- STUDY TEXT:

####################

Here I am using the Posix-standard env command to avoid the use of the printf builtin, but if you happen to know where printf is you could do this directly by using the complete, path, such as

/usr/bin/printf '\u2388\n'

If both your external printf and your shell's builtin printf only implement the Posix standard, you need to work harder. One possibility is to use iconv to translate to UTF-8, but while the Posix standard requires that there be an iconv command, it does not in any way prescribe the way standard encodings are named. I think the following will work on most Posix-compatible platforms, but the number of subshells created might be sufficient to make it less efficient than a "heavy" script interpreter:

printf $(printf '\\%o' $(printf %08x 0x2388 | sed 's/../0x& /g')) |
iconv -f UTF-32BE -t UTF-8

The above uses the printf builtin to force the hexadecimal codepoint value to be 8 hex digits long, then sed to rewrite them as 4 hex constants, then printf again to change the hex constants into octal notation and finally another printf to interpret the octal character constants into a four-byte sequence which can be fed into iconv as big-endian UTF-32. (It would be simpler with a printf which recognizes \x escape codes, but Posix doesn't require that and dash doesn't implement it.)

####################

- TASK GOAL:
List, in order, the four printf and sed steps that the last paragraph of the printf text describes, giving the tool and what it does in each.

- DATASET EXTRACT:
####################

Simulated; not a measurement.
{"formula": "Nb9O21(PO4)", "space_group": "I-4", "property": "second-order optical susceptibility", "method": {"name": "r²SCAN perturbation theory to third order, for the electrons at low frequency with the ions held", "program": "The DFT code, with our own scripts for the figures over directions", "known_error": "In our tests on 17 crystals with gaps over 1.5 eV in r²SCAN, a main entry was typically 15% from the one measured with infrared light and at worst 3 times it, in NaNO₂, and small entries were far rougher."}, "notes": ["The response has local fields but no excitons, and keeps r²SCAN's own gap, which is about 2.7 eV on its k-mesh, though a mesh can miss the band edges.", "d is half of χ⁽²⁾, in Voigt's notation with x, y and z along a, b and c. Symmetry, and Kleinman's at low frequency, gives the entries that aren't listed, and all change sign in the inverted crystal.", "A powder's d is Kurtz and Perry's root mean square over orientations, which ignores phase matching. The largest d is a size, without its sign.", "Miller's ratio is the powder's d over the cube of the mean linear susceptibility.", "The remaining notes are on the crystal's structure and ground state.", "The gap in r²SCAN is typically 20 to 30% too narrow, by our tests."], "caution": "Some of these results are doubtful; see the notes after them.", "structure": {"cell": {"a": 15.671, "c": 3.823}, "sites": [["Nb", "2a", 0, 0, 0], ["Nb", "8g", 0.1093, 0.2181, -0.0068], ["Nb", "8g", 0.1131, 0.6709, -0.0036], ["P", "2c", 0, 0.5, 0.25], ["O", "2b", 0, 0, 0.5], ["O", "8g", 0.0106, 0.7198, -0.0097], ["O", "8g", 0.0508, 0.4352, 0.469], ["O", "8g", 0.053, 0.116, -0.0023], ["O", "8g", 0.1128, 0.252, 0.4912], ["O", "8g", 0.1554, 0.3553, -0.0095], ["O", "8g", 0.1753, 0.7799, 0.0175]], "relaxed_in": "r²SCAN", "starting_structure": "a measured one from the Crystallography Open Database"}, "values": {"powder_d_pm_per_V": 0.74, "largest_d_with_pump_and_harmonic_polarised_alike_pm_per_V": 1.01, "light_polarised_for_that_d": "at θ = 55° from z and φ = −21° from x", "d_pm_per_V": {"d31": -0.65, "d14": 0.59}, "refractive_indices_for_light_polarised": {"across c": 2.223, "along c": 2.252}, "miller_ratio_pm_per_V": 0.012}, "ground_state": {"method": "r²SCAN", "program": "dft", "energy_above_hull_meV_per_atom": 0, "magnetic_order": "none"}, "notes_on_the_results": {"notes": ["A vibration at Γ is imaginary, at 150i cm⁻¹, so in r²SCAN the crystal would distort, unless zero-point motion or heat holds it. The values are for the structure as it stands."]}, "run_times": {"this_property": ["r²SCAN DFPT Raman tensors and χ⁽²⁾ with their ground state (35 atoms, 24 k-points, 81-point k-mesh for the density and further k-points of its own for the field's response): 7.7 min on 16 vCPUs (Intel Xeon)."]}}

####################

- SOLUTION TO THIS EXERCISE:
1. The printf builtin forces the hexadecimal codepoint value to be 8 hex digits long.
2. sed rewrites them as 4 hex constants.
3. printf changes the hex constants into octal notation.
4. Another printf interprets the octal character constants into a four-byte sequence which can be fed into iconv as big-endian UTF-32.